Yes its true. I have to leave my job. Its not because I did anything wrong, but it has to do with my contract. Im being paid by the grant which runs the trial, and the university I work for kept me on a temporary basis because of this. All temps can work for a maximum of 6 months. I've worked there for 7 months. It really was the worst news I've received in a long time. Not just because I wont have a job after February 1st, but I love my job. I left work early today, and I was thinking about all the people I wont see everyday, and I was also wondering how to tell people without making it a big deal. Do I leave quietly or do I have to give big hugs and long goodbyes? Whatever the case is, these next two weeks are going to suck bigtime. Fuckity Fuck Fuck.
I've already begun the job search, and I saw a couple things that sparked my interest within the University I work for along the same lines I am doing now. I guess on Tuesday (Monday is a holiday) Im going to submit my resume, have my boss give me a recommendation, and keep my fingers crossed. If all else fails, I can work at the H&M in the mall and get discounts on clothes. Yeah. Nah. Im trying to see the silver lining around the cloud, or the light at the end of the tunnel, or the opportunity that is knocking. Im so convinced that there is something bigger waiting for me, I spend half my time creating optomism for myself. Im such a shithead. I feel like one.
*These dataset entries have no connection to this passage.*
With optB88-vdW, we obtain for WMoGeSi3 (Cm, monoclinic) a density of states within about 0.2 eV of the Fermi level of 0.120 states/eV per atom.

Calculations on Mn2STe (P2_1/m, monoclinic) (-2.4% strain applied along the [001] axis) with PBE (remark: doubtful) yield a density of states within about 0.2 eV of the Fermi level of 0.093 states/eV per atom.

With SCAN, we obtain for inverse Heusler Mn2CoGe (F-43m) (-0.5% uniaxial strain along [001]) (remark: doubtful) a density of states within about 0.2 eV of the Fermi level of 0.438 states/eV per atom, a mean Fermi velocity of 2.836 10⁵ m/s, a spin polarisation near the Fermi level of 98.12 % and a largest spin moment on one atom of 3.201 μB.

Calculations on Hf4ZrN5 (R-3m, rhombohedral) (+1% (010) biaxial strain) with r2SCAN yield a density of states within about 0.2 eV of the Fermi level of 0.301 states/eV per atom.

With PBE, we obtain for Zr3Ti2N5 (C2/m) (-4.5% biaxial strain in the (100) plane, other dimensions held) a density of states within about 0.2 eV of the Fermi level of 0.355 states/eV per atom, an energy relative to the unstrained cell of 103.6 meV/atom and a mean in-plane stress, positive in tension of -37.19 GPa.

With PBEsol, we obtain for CdTaSb2 (P3m1, trigonal) a density of states within about 0.2 eV of the Fermi level of 0.882 states/eV per atom and a mean Fermi velocity of 1.666 10⁵ m/s.

Calculations on CoNiO3 (R-3) (-4.5% biaxial strain in the (0001) plane) with PBE yield a density of states within about 0.2 eV of the Fermi level of 0.404 states/eV per atom, a spin polarisation near the Fermi level of 95.00 % and a largest spin moment on one atom of 0.803 μB.

Calculations on MnPdPtCo (P4mm, tetragonal) with TPSS yield a density of states within about 0.2 eV of the Fermi level of 1.154 states/eV per atom, a mean Fermi velocity of 2.778 10⁵ m/s, a spin polarisation near the Fermi level of -5.12 % and a largest spin moment on one atom of 3.182 μB.

With LAK, we obtain for Cd4SnS3Te2 (I4mm, tetragonal) a density of states within about 0.2 eV of the Fermi level of 0.134 states/eV per atom.

With PBEsol, we obtain for TaNbB2 (Amm2, orthorhombic) (+2% strain applied along the [100] axis) a density of states within about 0.2 eV of the Fermi level of 0.217 states/eV per atom, an energy relative to the unstrained cell of 6.334 meV/atom and a uniaxial stress, positive in tension of 9.450 GPa.

With AM05, we obtain for AlPtCu2 (P2/m, monoclinic) a density of states within about 0.2 eV of the Fermi level of 0.354 states/eV per atom and a mean Fermi velocity of 6.380 10⁵ m/s.

Calculations on GaTaSe4 (Cmmm, orthorhombic) (with the lattice vectors of CrTaSe4) with r²SCAN+rVV10 yield a density of states within about 0.2 eV of the Fermi level of 0.188 states/eV per atom.

Calculations on Mn2Fe3Ni5 (P2/m) (-1.5% biaxial strain in the (001) plane) with PBE yield a density of states within about 0.2 eV of the Fermi level of 0.831 states/eV per atom, a spin polarisation near the Fermi level of -26.33 %, a largest spin moment on one atom of 3.208 μB, an energy relative to the unstrained cell of 5.034 meV/atom and a mean in-plane stress, positive in tension of -3.999 GPa.

Calculations on Ga3AlN2As2 (Cmm2, orthorhombic) (+2% (001) biaxial strain) with PBE+D3 (remark: doubtful) yield a density of states within about 0.2 eV of the Fermi level of 0.096 states/eV per atom.

With PBE, we obtain for NbMoN2 (P-3m1, trigonal) (+1% (10-10) biaxial strain) a density of states within about 0.2 eV of the Fermi level of 0.392 states/eV per atom and a mean Fermi velocity of 6.000 10⁵ m/s.

With revTPSS, we obtain for WSb (P63/mmc) (on the lattice of CrSb) a density of states within about 0.2 eV of the Fermi level of 1.039 states/eV per atom.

Simulation summary

mTASK predicts that cubic Li₂BeSi [#216] has a calculated lowest direct bandgap of 1.590 eV.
Crystal	Symmetry	System	Theory	Density of states within about 0.4 eV of the Fermi level [states/eV per atom]
SrAg9Zn3	P-1	neutral vacant Ag site (Va(Ag)) (12-fold site), 26-atom cell	r2SCAN meta-GGA	0.327
Ti2Rh	I4/mmm	Au substituting for Ti, 1 in 18	rMS-RPBEl	0.726
PdNi3N	C2/m	-	DFT-LDA	1.263
W6P5N	P-62m	-	rSCAN	0.431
First-principles data

We ran PBEsol on rescaled r²SCAN geometries on (111) cleavage with Ca replacing Al atoms at the fracture plane in Al [Fm-3m] (3.63 Ca per nm² or 1 per 4 primitive cells of the plane, neutral cell, cut between atomic planes 2.30 Å apart) (remark: not checked against measurements) and found that its relaxed work of separation (both faces together) is 1.427 J/m².
We ran DFT (PBEsol) on (0001) cleavage with P replacing Co atoms at the fracture plane in Co [P6₃/mmc] (4.78 P per nm² or 1 per 4 primitive cells of the plane, neutral cell, cut between atomic planes 1.98 Å apart) (remark: not checked against measurements) and found that its relaxed work of separation (both faces together) is 4.34 J/m².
With TASK, we obtain for a Si dangling bond (backed by one Ge, one O and one Si) with As in place of the Si near the interface of HfO2/SiO2 on Si0.75Ge0.25(001) strained to Si (0.6 Å into the Si0.75Ge0.25 from interface 1, the upper (001) face of Si0.75Ge0.25 against SiO2) (remark: one site in one model; the same calculation in HSE06 missed its lab check) a thermodynamic charge transition level ε(0/-2) referenced to the Si$_{0.75}$Ge$_{0.25}$ valence band maximum of 0.76 eV.

With r²SCAN, we obtain for interstitial H near the interface of SiO2 on Si0.75Ge0.25(001) strained to Si (5.4 Å into the amorphous SiO2 from interface 1, bonded to 1 O at charge +1, bonded to 1 Si at charge -1) (remark: one site in one model; its depth differs with its charge; the same calculation in HSE06 missed its lab check) a thermodynamic charge transition level ε(+1/-1) referenced to the Si$_{0.75}$Ge$_{0.25}$ valence band maximum of 0.20 eV.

With DFT-PBEsol, we obtain for C40 tantalum disilicide (P6422) a density of states within about 0.4 eV of the Fermi level of 0.301 states/eV per atom, a shear modulus (Hill average) of 149.8 GPa, a Young's modulus (Hill average) of 358.7 GPa, an elastic constant C11 of 380.1 GPa, an elastic constant C12 of 87.55 GPa and an elastic constant C13 of 91.22 GPa. When it is measured, the shear modulus is 151 GPa (295 K, resonant ultrasound spectroscopy), the Young's modulus is 337 GPa (293 K), the C11 is 375.3 GPa (resonant ultrasound spectroscopy), the C12 is 78.4 GPa (resonant ultrasound spectroscopy) and the C13 is 90.1 GPa (resonant ultrasound spectroscopy).
With WC, we obtain for cubic K2NbSnO6 (Fm-3m) a density of states within about 0.4 eV of the Fermi level of 0.495 states/eV per atom.
With DFT-HSE06, we obtain for Zr substituting for Ti in B11 TiAg (P4/nmm) (1 in 16) a density of states within about 0.4 eV of the Fermi level of 0.322 states/eV per atom.
With DFT-r2SCAN, we obtain for orthorhombic IrPb (Cmcm) a density of states within about 0.4 eV of the Fermi level of 0.544 states/eV per atom.
Calculations on monoclinic Y5TiN6 (C2/m) with DFT-PBEsol yield a density of states within about 0.4 eV of the Fermi level of 0.155 states/eV per atom, a shear modulus (Hill average) of 136.4 GPa, a Young's modulus (Hill average) of 328.5 GPa, a Poisson's ratio (Hill average) of 0.204, a longitudinal speed of sound in a polycrystal of 7.825 km/s and a transverse speed of sound in a polycrystal of 4.771 km/s.
Calculations on a neutral Pt-on-Se antisite (site 2 of 2) in Pt3TeSSe4 (P3) (27-atom cell) with r2SCAN+rVV10 yield a density of states within about 0.4 eV of the Fermi level of 0.226 states/eV per atom.
With DFT-HSE06, we obtain for Fe2P-type Pt2Ge (P-62m) a density of states within about 0.4 eV of the Fermi level of 0.193 states/eV per atom.
Calculations on Mn_{Cr} in rhombohedral Y2CrFe (R3m) (1 of 7 replaced) with DFT-HSE06 yield a density of states within about 0.4 eV of the Fermi level of 0.695 states/eV per atom.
DFT results

MoSeTe (space group P-3m1, No. 164), sheet, 5 layers by PBE+D3(BJ) (remark: doubtful) -> electron affinity (EA) 3.72 eV
titania (TiO2), (101) film, about 10 Å thick by LAK -> IP 7.15 eV
half-Heusler TiPtGe (space group F-43m), (110) surface, 6.3 Å film by optB88-vdW (remark: doubtful: it includes the strain energy of another functional's geometry) -> surface formation energy 2.07 J/m²
FeB-type hafnium monosilicide (space group Pnma, No. 62), (010) slab, 7.5 Å film by MS2 (remark: doubtful: it includes the strain energy of another functional's geometry) -> surface formation energy 2.01 J/m²
W2AuAl5 (space group P4/mmm, No. 123) by DFT (PBEsol) -> density of electronic states g(E) within roughly 0.4 eV on either side of the Fermi level 0.302 states/eV per atom
RbKCl2 (space group P4/mmm, No. 123), (110) slab, 13.1 Å film by HSE06@PBE -> computed E_g (direct) 6.006 eV
ZnSn2O5 (space group Cmcm, No. 63), (001) slab, 10.4 Å film by LAK (remark: doubtful: it includes the strain energy of another functional's geometry) -> surface formation energy 1.85 J/m²
WMo2, (010) film, about 9 Å thick ({110} on the underlying cubic axes), with Ta for the outermost Mo by DFT (LDA) -> workfunction 5.01 eV
Ti3MoN2 (space group Imm2, No. 44), (100) slab, 4.1 Å film by PET-OMat-S (machine-learned potential) -> surface formation energy 1.74 J/m²
SiGe2N4 (space group P21/m), (010) surface, 6.0 Å film by DFT (PBEsol) -> IP 6.24 eV
PdNiGeSi (space group Pmm2, No. 25), (110) slab, 9.4 Å film by DFT (r2SCAN) -> workfunction 4.74 eV
rock-salt KCl (space group Fm-3m), neutral Cl vacancy, 32-atom cell by DFT (PBEsol) -> largest on-site spin moment 0.128 μB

At the r²SCAN level, the (110) surface of AgSiF5 (C2/c) (ending in 2 F over Si, from the bulk band edges) shows an ionization energy of 7.72 eV. At the r²SCAN level, CuAu-ordered GaAlN2(1 1 2) surface (P-4m2) (GaAlN2 termination above GaAlN2, from the bulk band edges) shows an ionization energy of 6.19 eV. According to HSE, the (010) surface of Ba2RuOF6 (Cc) (ending in F over F and Ba, from the bulk band edges) has an ionization energy of 5.90 eV. At the r2SCAN+rVV10 level, Bi5Ga3Cl12(0001) surface (R-3c) (Bi termination above 3 Cl, from the bulk band edges) shows an ionization energy of 6.56 eV. According to r2SCAN+rVV10, Ba3Al3P5(0001) surface (R-3c) (3 Ba termination above 3 P, from the bulk band edges) has an ionization energy of 3.10 eV. At the r2SCAN+rVV10 level, HgCdS2(0 1 0) surface (Pmn21) (half a layer of HgS termination above CdS, from the bulk band edges) shows an ionization energy of 6.46 eV. According to HSE, the (001) surface of AgBi3S5 (C2/m) (ending in half a plane of Ag over S, from the bulk band edges) has an ionization energy of 5.23 eV. According to r²SCAN, LiNb13O33(0 0 1) surface (C2/m) (half a layer of LiO2 termination above Nb, from the bulk band edges) has an ionization energy of 4.99 eV. At the r²SCAN level, Sr2IrO5(1 0 0) surface (Pnma) (half a layer of O termination above Sr, O and SrIrO2, from the bulk band edges) shows an ionization energy of 4.78 eV. At the r²SCAN level, CaBi2PdO6(10-14) surface (R3) (O termination above O, O and 2 Bi, from the bulk band edges) shows an ionization energy of 5.97 eV. According to r²SCAN, Ag2GeSeS2(0 1 0) surface (Cmc21) (Ag2Se termination above Ge, from the bulk band edges) has an ionization energy of 5.71 eV. According to HSE, ZrAuIn(3 1 1) surface (F-43m) (half a layer of Au termination above Zr, from the bulk band edges) has an ionization energy of 3.88 eV. At the HSE level, ScNbCo2Bi2(0 0 1) surface (Pmn21) (Co termination above NbBi, from the bulk band edges) shows an ionization energy of 3.89 eV. At the HSE level, the (102) surface of SrZnAsF (P4/nmm) (ending in ZnF over As, from the bulk band edges) shows an ionization energy of 3.91 eV. According to r²SCAN, Ba2(NO3)(OH)3(10-11) surface (P-62m) (half a layer of OH termination above Ba, from the bulk band edges) has an ionization energy of 5.17 eV. According to r2SCAN+rVV10, Ba2Ge2Te5(1 0 0) surface (Pna21) (2 Te termination above Ba, from the bulk band edges) has an ionization energy of 4.40 eV.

Ta₂GaC MAX phase / r2SCAN+rVV10 / formation energy per atom -0.60 eV/atom
GaSe₂ (gallium selenide) in P1̄ / QSGW with the vertex / vertex-corrected QSGW band gap 2.03 eV / minimum vertical gap E_g,dir at the vertex-corrected QSGW level 2.03 eV
Fe₄Al₃Si (iron aluminum silicide) in P4/mmm, (103)-oriented surface / r2SCAN meta-GGA / surface energy per unit area 1.81 J/m^2
Cd₃₁Be₈IrTe₄₀ (cadmium beryllium iridium telluride) in P1 / r2SCAN+rVV10 / maximum magnetic moment on an individual atom 1.36 Bohr magnetons / saturation magnetisation μ_0M_s 0.00 T / FM stabilisation energy against the most favourable competing order -3 meV per magnetic atom
Na₂SnSe₃ (sodium tin selenide) in P2₁/c / HSE06 hybrid DFT / V/N 29.0 Å3/atom
In3VO6 in Ia-3, (111) surface, on: cation / r2SCAN+U (remark: with the H2O split) / H₂O adsorption energy at a metal or metalloid cation site -1.17 eV
Mg₂Ga₂Te₅ (magnesium gallium telluride) in P3̄m1, (0001)-oriented surface / RPBE / RPBE ΔE_ads(*H) 1.45 eV
Mg8RuIr7F48 in R-3 / r2SCAN meta-GGA / V/N 12.5 Å3/atom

Simulation summary

Compound, System, Theory, Remark, Result
OH-terminated amorphous SiO2 (4.1 OH nm⁻²), "reaction hexyne → C6H10(HO)* (in which the surface's Si-O bond parts, with what it took from the surface in brackets; hexyne = 3-hexyne), at a gas pressure of 10 Pa, in a 1.45 nm² simulation cell", transition-state theory on optB88-vdW//r2SCAN+rVV10, r2SCAN+rVV10 missed its lab check on sticking probabilities; one patch of a glass that a learned potential made; the slab has a lower form; with estimated vibrations, "log10 of net reaction events per site per second at 150 °C, disregarding competing reactions -12.6; log10 of net reaction events per site per second at 250 °C, disregarding competing reactions -10.4; log10 of net reaction events per site per second at 350 °C, disregarding competing reactions -8.9; log10 of net reaction events per site per second at 450 °C, disregarding competing reactions -8.0"
"amorphous Si3N4, surface groups: 4.3 NH2/nm² + 4.3 NH/nm²", "reaction [C2H2N3]* + Ru(tmm)(CO)3 → [C2H2N3]Ru(tmm)(CO)2* + CO (Ru(tmm)(CO)3 = tricarbonyl(trimethylenemethane)ruthenium) at a full inhibitor layer of 1,2,4-triazole (bound by triazole + NH2* → C2H2N3* + NH3; 3.4 per nm²), less one molecule per cell,, at a gas pressure of 10 Pa, in a 1.16 nm² simulation cell", transition-state theory on HSE06-D3(BJ)//r2SCAN+rVV10, "not checked against measurements; from a constrained structure, not a true saddle; its edge-sharing tetrahedra may be unusually reactive; one patch of a glass that a learned potential made; the separated products may be too high; the slab has a lower form; with estimated vibrations", "log10 of net reaction events per site per second at 150 °C, disregarding competing reactions -5.0; log10 of net reaction events per site per second at 250 °C, disregarding competing reactions -4.1; log10 of net reaction events per site per second at 350 °C, disregarding competing reactions -3.4"
clean (110) surface of tungsten, "reaction MoCl5 → MoCl4* + Cl* at a full inhibitor layer of CF3COOH (bound by CF3COOH → C2OF3* + O* + ½ H2; 3.4 per nm²), at a gas pressure of 10 Pa, in a 1.48 nm² simulation cell", transition-state theory on rev-vdW-DF2//r2SCAN+rVV10, "not checked against measurements; from a constrained structure, not a true saddle; the product can fall back, so it assumes a further step that takes 1 s; with estimated vibrations", "log10 of net reaction events per site per second at 250 °C, disregarding competing reactions -8.7; log10 of net reaction events per site per second at 400 °C, disregarding competing reactions -9.9; log10 of net reaction events per site per second at 550 °C, disregarding competing reactions -10.6"
bare Ru(0001), "reaction [C4H9S]* + MoCl5 → Cl* + [C4H9S]MoCl4 at a full inhibitor layer of butanethiol (bound by BuSH → C4H9S* + ½ H2; 5.7 per nm²), less one molecule per cell,, 1.57 nm² cell, gas at 10 Pa", transition-state theory on optB88-vdW//r2SCAN+rVV10, "not checked against measurements; from a constrained structure, not a true saddle; the adsorbed precursor is ionized, so this holds only at about one per cell; the separated products may be too high; the top may be a constrained point on the way into the layer; with estimated vibrations", "log10 of net reaction events per site per second at 250 °C, disregarding competing reactions -6.8; log10 of net reaction events per site per second at 400 °C, disregarding competing reactions -1.2; log10 of net reaction events per site per second at 550 °C, disregarding competing reactions 0.7"
OH-terminated amorphous HfO2 (6.7 OH nm⁻²), "reaction Hf(NMe2)4 → HfC8H24N4(H)* (in which the surface's O-H bond parts, with what it took from the surface in brackets; Hf(NMe2)4 = tetrakis(dimethylamido)hafnium) at a full inhibitor layer of butylphosphonic acid (bound by BuPO3H2 + OH* → PC4H10O3* + H2O; 3.3 per nm²), at a gas pressure of 10 Pa, in a 1.19 nm² simulation cell", transition-state theory on optB88-vdW//r2SCAN+rVV10, "not checked against measurements; a product has no bond to the surface, and might desorb; an unconfirmed saddle; one patch of a glass that a learned potential made; the product can fall back, so it assumes a further step that takes 1 s; with estimated vibrations", "log10 of net reaction events per site per second at 150 °C, disregarding competing reactions -21.7; log10 of net reaction events per site per second at 250 °C, disregarding competing reactions -21.5; log10 of net reaction events per site per second at 350 °C, disregarding competing reactions -21.4"
clean (110) surface of molybdenum, "reaction Ru(EtCp)2 → C14H17Ru* + H* (by C-H scission; Ru(EtCp)2 = bis(ethylcyclopentadienyl)ruthenium) at a full inhibitor layer of ethanol (bound by EtOH → C2H5O* + ½ H2; 5.9 per nm²), less one molecule per cell,, at a gas pressure of 10 Pa, in a 1.54 nm² simulation cell", transition-state theory on rev-vdW-DF2//r2SCAN+rVV10, not checked against measurements; assumes that the H is carried off; the reference layer relaxed to a lower form; with estimated vibrations, "log10 of net reaction events per site per second at 150 °C, disregarding competing reactions -5.9; log10 of net reaction events per site per second at 250 °C, disregarding competing reactions -5.1; log10 of net reaction events per site per second at 350 °C, disregarding competing reactions -4.5"
clean (111) surface of copper, "reaction Et2S → C4H9S* + H* (by C-H scission; Et2S = diethyl sulfide), at a gas pressure of 10 Pa, in a 0.88 nm² simulation cell", transition-state theory on optB88-vdW//r2SCAN+rVV10, r2SCAN+rVV10 missed its lab check on sticking probabilities; assumes that the H is carried off, "log10 of net reaction events per site per second at 150 °C, disregarding competing reactions -5.0; log10 of net reaction events per site per second at 250 °C, disregarding competing reactions -4.0; log10 of net reaction events per site per second at 350 °C, disregarding competing reactions -3.2; log10 of net reaction events per site per second at 450 °C, disregarding competing reactions -2.7"
"W native oxide, modeled as a-WO3 with 4.1 OH/nm²", "reaction O-H* + Mo(NtBu)2(NMe2)2 → O-Mo(NtBu)2(NMe2)* + HNMe2 (Mo(NtBu)2(NMe2)2 = bis(tert-butylimido)bis(dimethylamido)molybdenum), at a gas pressure of 10 Pa, in a 1.46 nm² simulation cell", transition-state theory on HSE06-D3(BJ)//r2SCAN+rVV10, r2SCAN+rVV10 missed its lab check on sticking probabilities; a structure isn't fully relaxed; an upper limit; no saddle was found; one patch of a glass that a learned potential made; other bonds change too; the product isn't quite the equation's, "log10 of net reaction events per site per second at 150 °C, disregarding competing reactions 4.2; log10 of net reaction events per site per second at 250 °C, disregarding competing reactions 4.1; log10 of net reaction events per site per second at 350 °C, disregarding competing reactions 4.1; log10 of net reaction events per site per second at 450 °C, disregarding competing reactions 4.0"
"Al2O3 (amorphous, 7.2 surface F per nm²)", "reaction aniline → NHPh* + H* (by N-H scission), at a gas pressure of 10 Pa, in a 1.11 nm² simulation cell", transition-state theory on optB88-vdW//r2SCAN+rVV10, "r2SCAN+rVV10 missed its lab check on sticking probabilities; includes a rearrangement of the surface; one patch of a glass that a learned potential made; the product can fall back, so it assumes a further step that takes 1 s; the slab has a lower form; with estimated vibrations", "log10 of net reaction events per site per second at 150 °C, disregarding competing reactions -17.6; log10 of net reaction events per site per second at 250 °C, disregarding competing reactions -14.2; log10 of net reaction events per site per second at 350 °C, disregarding competing reactions -12.0; log10 of net reaction events per site per second at 450 °C, disregarding competing reactions -10.8"
TiN(100) (clean surface), "reaction RuCp2 → C10H9Ru* + H* (by C-H scission, on the surface's metal atoms; RuCp2 = bis(cyclopentadienyl)ruthenium) at a full inhibitor layer of acetic acid (bound by AcOH → C2H3O2* + ½ H2; 5.6 per nm²), less one molecule per cell,, at a gas pressure of 10 Pa, in a 1.78 nm² simulation cell", transition-state theory on rev-vdW-DF2//r2SCAN+rVV10, "not checked against measurements; assumes that the H is carried off; from a constrained structure, not a true saddle; other bonds change too; with estimated vibrations", "log10 of net reaction events per site per second at 150 °C, disregarding competing reactions -7.6; log10 of net reaction events per site per second at 250 °C, disregarding competing reactions -5.9; log10 of net reaction events per site per second at 350 °C, disregarding competing reactions -4.7"
2×1-reconstructed Si(100) with both atoms of each dimer terminated by one H apiece, "reaction Si-H* + MoO2Br2 → Si-Br* + MoHO2Br, at a gas pressure of 10 Pa, in a 1.18 nm² simulation cell", transition-state theory on r2SCAN+rVV10, this method missed its lab check on sticking probabilities; with estimated vibrations, "log10 of net reaction events per site per second at 150 °C, disregarding competing reactions -8.6; log10 of net reaction events per site per second at 250 °C, disregarding competing reactions -7.1; log10 of net reaction events per site per second at 350 °C, disregarding competing reactions -6.1; log10 of net reaction events per site per second at 450 °C, disregarding competing reactions -5.4"
Cu2O(100) with 5.6 bridging OH per nm² (a model of copper's native oxide), "reaction [C4H9S]* + Ru(tmm)(CO)3 → [C4H9S]Ru(tmm)(CO)2* + CO (Ru(tmm)(CO)3 = tricarbonyl(trimethylenemethane)ruthenium) at a full inhibitor layer of butanethiol (bound by BuSH + OH* → C4H9S* + H2O; 5.6 per nm²), 1.43 nm² cell, gas at 10 Pa", transition-state theory on r2SCAN+rVV10, "not checked against measurements; from a constrained structure, not a true saddle; the final products' energy is unknown; with estimated vibrations", "log10 of net reaction events per site per second at 150 °C, disregarding competing reactions -68.3; log10 of net reaction events per site per second at 250 °C, disregarding competing reactions -55.4; log10 of net reaction events per site per second at 350 °C, disregarding competing reactions -46.6"
bare Co(0001), "reaction [C4H9S]* + Ru(EtCp)2 → EtCp* + [C4H9S]Ru(EtCp) (Ru(EtCp)2 = bis(ethylcyclopentadienyl)ruthenium) at a full inhibitor layer of butanethiol (bound by BuSH → C4H9S* + ½ H2; 6.1 per nm²), 1.47 nm² cell, gas at 10 Pa", transition-state theory on rev-vdW-DF2//r2SCAN+rVV10, "not checked against measurements; a structure isn't fully relaxed; a surface atom is drawn up, over an unknown barrier; an inhibitor lifts off the surface, over an unknown barrier; from a constrained structure, not a true saddle; the final products' energy is unknown; with estimated vibrations", "log10 of net reaction events per site per second at 150 °C, disregarding competing reactions -79.7; log10 of net reaction events per site per second at 250 °C, disregarding competing reactions -64.7; log10 of net reaction events per site per second at 350 °C, disregarding competing reactions -54.5"
"AlN(0001), with NH2 on three in four of the top Al atoms and NH3 on the rest, carrying the product of N-H* + MoOCl4 → N-MoOCl3* + HCl", "reaction MoOCl3* + H2 → MoHOCl2* + HCl, 1.00 nm² cell, gas at 10 Pa", transition-state theory on optB88-vdW//r2SCAN+rVV10, not checked against measurements; the polar slab has an unscreened field; the precursor's own reaction is doubtful; the reference surface relaxed to a lower form, "log10 of net reaction events per site per second at 150 °C, disregarding competing reactions -11.4; log10 of net reaction events per site per second at 250 °C, disregarding competing reactions -8.1; log10 of net reaction events per site per second at 350 °C, disregarding competing reactions -6.0; log10 of net reaction events per site per second at 450 °C, disregarding competing reactions -4.5"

I dont know why. I didnt do anything wrong. I wonder who is going to do my job though. Oh well. Its not my fucking job to train the next person now is it?
So I was feeling pretty low. Low enough that I didnt go into NYC for my friends birthday and now I feel like even more of a bitch because I couldnt put my glorious gloom aside for a friends birthday. One who was kind enough to spend my birthday with me. Im going in tomorrow armed with ingredients to bake a cheesecake, a bottle of Bacardi, and some Tandoori chicken. To believe Im going to share all of that. I should have had that tonight. No, No, the friends deserve it. Im hoping after washing my hair with my new Paul Mitchell shampoo, I'll have a kick in my step.
Who am I kidding? Paul Mitchell cant do nothing for me. (Hey! Look at me! I speak-a English!) This requires a visit to my gay and glamorous hairdresser for a new haircut, haircolor and an injection of self esteem. Possibly a new outifit too. I may be jobless, (and broke after trying to raise my self esteem) but that is no excuse to look that way.
All I want is a fucking hug and I cant seem to find that either. Screw the hug, I'd like some luck of the good positive kind. What if I kiss the Blarney Stone? Would that help?